SANTA BARBARA MUSEUM OF ART
Daumier’s Salon: A Human Comedy

In the second half of the 19th century, Honoré Daumier (1808–1879) was employed by popular rags, such as La Caricature and Le Charivari to produce often hilarious lampoons of Parisian daily life. One of his favorite subjects was the art world in 19th-century France. Daumier was, after all, not only a chronicler of the Parisian art scene, but a participant as well. A prolific artist working in a variety of media — in addition to lithography, Daumier produced a vast number of paintings, drawings, and sculpture—Daumier was intimately familiar with the art, artists, and audience to whom he gravitated time and again in his caricatures.
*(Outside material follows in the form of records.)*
Q: What does r2SCAN give for ZnBa2NAs (space group P2_1/m, no. 11) (remark: without LO-TO splitting)?
A: The highest-frequency Γ mode without LO–TO splitting is 548 cm^-1.

Q: What does LDA give for NiSn2F6 (space group P-3, no. 147)?
A: The highest spin magnetic moment among all atomic sites is 1.611 μB and the mh* (harmonic average over directions) is 3.841 m_e.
Calculated properties

Calculations on AgF₆Sb (Fm3̄m) with DFT-PBEsol yield a mean electron mass of 0.57 electron masses.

Computed values

Q: What does r2SCAN give for Pb2SbTaO6 in R-3 (at 6 GPa) (remark: without LO-TO splitting)?
A: The top zone-centre optical mode is 773 1/cm.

This selection of lithographs from the permanent collection, curated by former SBMA exhibition intern Elizabeth Saari Browne, situates Daumier’s observations of the art world within the context of the annual Salons, the exhibitions in which art and its producers, consumers, and critics were brought together. Spanning almost 25 years of his career, these lithographs not only showcase Daumier’s attitudes toward the exhibition, valuation, and commercialization of art, but also reveal his knowledge of contemporary art practice and the history of art through the artist’s habitually trenchant puns and witty references, which are illuminated in detail in the exhibition didactics. Through the recent gift of more than 1,500 Daumier lithographs by long-time supporter, Robert M. Light, SBMA is now one of the richest repositories of the work of this celebrated master of 19th-century caricature on the West Coast.